Recent reports suggest unidentified Russians may have given inexperienced separatist rebels the missile launcher that shot down Malaysian Airlines Flight 17. The separatists mistook it for a Ukrainian military plane and killed 298 civilians. For American representatives, that was just the latest in a long list of Russian efforts to take control of eastern Ukraine.

“We Russians and Americans seem to be headed for a new Cold War,” said Rep. Dana Rohrabacher, R-Calif., who is the chairman of the European Subcommittee. “The chaos, the violence, no matter what preceded it, needs to stop now.”

But at least at this point, neither America nor Europe has taken much action. Rohrabacher noted that while America has repeatedly called for a ceasefire between Israel and Gaza, it has not been as vocal against Russia: “We don’t seem to be putting that type of energy into calling for ceasefires and negotiations in Ukraine.”

Earlier today, the European Union adopted stricter sanctions against Russia, and U.S. President Barack Obama announced he also would enforce stricter penalties targeting three banks and a shipbuilder.

Most of the panelists who spoke during today’s hearing agreed Russia should be held responsible, saying President Vladimir Putin is making an effort to regain some of the former Soviet Union’s territory and assets.

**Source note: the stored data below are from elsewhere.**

DFT results

compound, functional, remark, Φ_Bn [eV], Φ_Bp [eV]
bcc Li(110)/hexagonal BaAgP(10-10) interface, r2SCAN+rVV10 with HSE06 band edges, this method failed a lab check: a barrier's change between two metals on one substrate, 0.27, 0.47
SnPtRhSc (I$\bar{4}$m2, tetragonal) / GGA-PBEsol / Debye characteristic temperature from elastic data 305.1 K
ZnHgMg$_2$Se$_4$ (I$\bar{4}$2m, tetragonal) / GGA-PBEsol / Debye characteristic temperature from elastic data 208.4 K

First-principles data

Task: estimate the transition-state theory on rev-vdW-DF2//r²SCAN+rVV10 (no better than guessing on published processes) result for the initial uptake of dicarbonyl(methylcyclopentadienyl)(nitrosyl)molybdenum with no inhibitor on model native CuO_x surface (Cu₂O(100), 5.6 bridge-bonded OH per nm²) relative to an amorphous SiO₂ surface (4.1 OH per nm²) (precursor partial pressure 10 Pa) (remark: this method missed its lab check on sticking probabilities; first steps on ideal surfaces, not a film's selectivity; one patch of a glass that a learned potential made; the slab has a lower form; this approach missed its lab check on selectivity).
Answer: log10 of the uptake rate on oxidised Cu over that on SiO2 (150 °C) 2.9, log10 of the uptake rate on oxidised Cu over that on SiO2 (250 °C) 2.2 and log10 of the uptake rate on oxidised Cu over that on SiO2 (350 °C) 1.8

For instance, Russian tanks remain in the former Soviet holding of Georgia following a 2008 incursion. Some representatives expressed concern that not enacting tough sanctions now could lead to invasions of other former Soviet countries in the future.

“The world leaders are outraged, but the bear has not stopped,” said Rep. Ted Poe, R-Texas, who compared Putin to a ravenous bear that rises out of hibernation to absorb other nations. “The Russians must be made to understand they can’t keep invading other people’s territory.”

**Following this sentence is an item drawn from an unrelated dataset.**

Simulation summary

According to r2SCAN molecular dynamics, the recoil ejection of Cl from the surface of (2×1)-reconstructed silicon (100) surface with one chlorine atom bonded to each dimer atom (kick 50° from the outward normal at a random open azimuth to the Cl atom, which has 1 Cl-Si bond to the surface and is outermost, 1.18 nm² cell at 0 K, one trajectory after a recoil of 5.899 eV) has an attractive force drawing Cl back to the surface after 193.04 fs of 0.05 eV/Å.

Poe asked the panelists what they think Putin’s long-term goal might be. American Enterprise Institute scholar Leon Aron, who grew up in and spoke against Soviet Russia before its downfall, said Putin is pursuing three goals: punishing Ukraine for wanting to join the European Union, trying to establish his bid for the 2018 presidential election, and uniting Russians behind him.

Aron said Putin’s approval rating was low until the Ukrainian invasion. While Putin may push for peace in the face of international resistance, Western apathy may allow Russia to regain de facto control over Ukraine, and possibly other former Soviet countries in the future.

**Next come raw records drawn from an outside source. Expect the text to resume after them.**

In experiments on Gd2O3 (C2/m), the optical gap is 5.1 eV (roughly, at an unstated temperature, by electron energy-loss spectroscopy, on a thinned polycrystal).
Q: What does DFT-r2SCAN give for a Sc atom occupying a Gd lattice site (Sc_{Gd}) (site 1 of 3) in monoclinic gadolinium(III) oxide (Sc doping level: 8.33%)?
A: The theoretical widest gap near the Fermi level is 3.946 eV and the theoretical gap between filled and empty levels is 3.946 eV.

Q: What does DFT-r2SCAN give for a neutral O self-interstitial (O_{i}) in NiMnCa3O6 (R-3c) (calculated in a cell of 44 atoms) (remark: not the ground state)?
A: The net spin moment of the cell is 20 μB and the largest spin moment on one atom is 2.564 μB.

Task: estimate the DFT-HSE06 result for Al2In5P5Sb2 (R3m) (remark: doubtful: it includes the strain energy of another functional's geometry).
Answer: energy of formation -0.31 eV per atom

Q: What does DFT-r2SCAN give for CaPdIn4 (Cmcm)?
A: The density of states within about 0.4 eV of the Fermi level is 0.342 states/eV per atom.

Task: estimate the DFT (LDA) result for neutral antisite As on the Ga sublattice (As_{Ga}) (site 4 of 4) in Ga4InNAs4 (Cm) (pure-element reservoirs, 30-atom supercell) (remark: doubtful: it includes the strain energy of another functional's geometry).
Answer: defect formation energy 2.36 eV

Task: estimate the HISS result for a 2D form of ordered In0.5Ga0.5Te (P-3m1) (2-layer).
Answer: theoretical smallest direct gap 1.946 eV

Task: estimate the DFT-HSE06 result for a Ta atom occupying a Nb lattice site (Ta_{Nb}) in AlCoNb (I4mm) (substituted fraction x = 1/9) (remark: doubtful).
Answer: substitution energy 0.08 eV

Task: estimate the DFT-PBEsol result for the (1 0 0) face of antiperovskite Sr3GeO (Pnma) (7.1-Å-thick slab).
Answer: surface energy 0.59 J/m²

Task: estimate the r²SCAN+D3(BJ) result for the (1 1 0) face of VTiO4 (I41md) (11.4-Å-thick slab).
Answer: net moment 0.17 μB per atom

Task: estimate the DFT-PBEsol result for a Nb atom occupying a Ta lattice site (Nb_{Ta}) in Pt2MnTa (P4/mmm) (substituted fraction x = 1/8).
Answer: net spin moment of the cell 15.36 μB and largest spin moment on one atom 2.423 μB

Task: estimate the DFT-PBEsol result for AlLu2LaO6 (Pmn21).
Answer: lowest optical phonon at the zone centre (negative if imaginary) -56.61 cm⁻¹

Q: What does DFT-HSE06 give for AuKC2 (P42/mmc)?
A: The theoretical band gap is 3.14 eV.

Q: What does DFT-r2SCAN give for the (0 0 1) face of AgAu (Imma) (16.2-Å-thick slab)?
A: The work function is 4.61 eV.

Task: estimate the DFT-PBEsol result for a thin (001)-oriented layer of MnYGe (with a thickness of about 14 Å, orientation given in the ordered crystal's own axes).
Answer: lattice constant a 3.924 Å, mean distance to the nearest neighbour 2.613 Å and height between the outermost atoms 11.69 Å

Task: estimate the vdW-DF3-opt2 result for a neutral Nb vacancy (V_{Nb}) in NbTa2Sb (P42/mmc) (pure-element reservoirs, 32-atom supercell) (remark: doubtful: it includes the strain energy of another functional's geometry).
Answer: defect formation energy 2.67 eV

Task: estimate the HISS+SOC result for a 2D form of Li2SeI6 (R-3) (1-layer-thick film).
Answer: ionization potential 7.00 eV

“Victory is the real goal,” Aron said.

Royce passed a House resolution in late March that would support Ukraine, toughen sanctions on Russia, and call for a report investigating how American natural gas imports could help Ukraine remain independent of Russia.

While Royce said western Europe can exact a stronger influence over Russia, Poe called for America to act, too: “The U.S.-West response has been weak, and it’s shown because it hasn’t stopped the aggression.”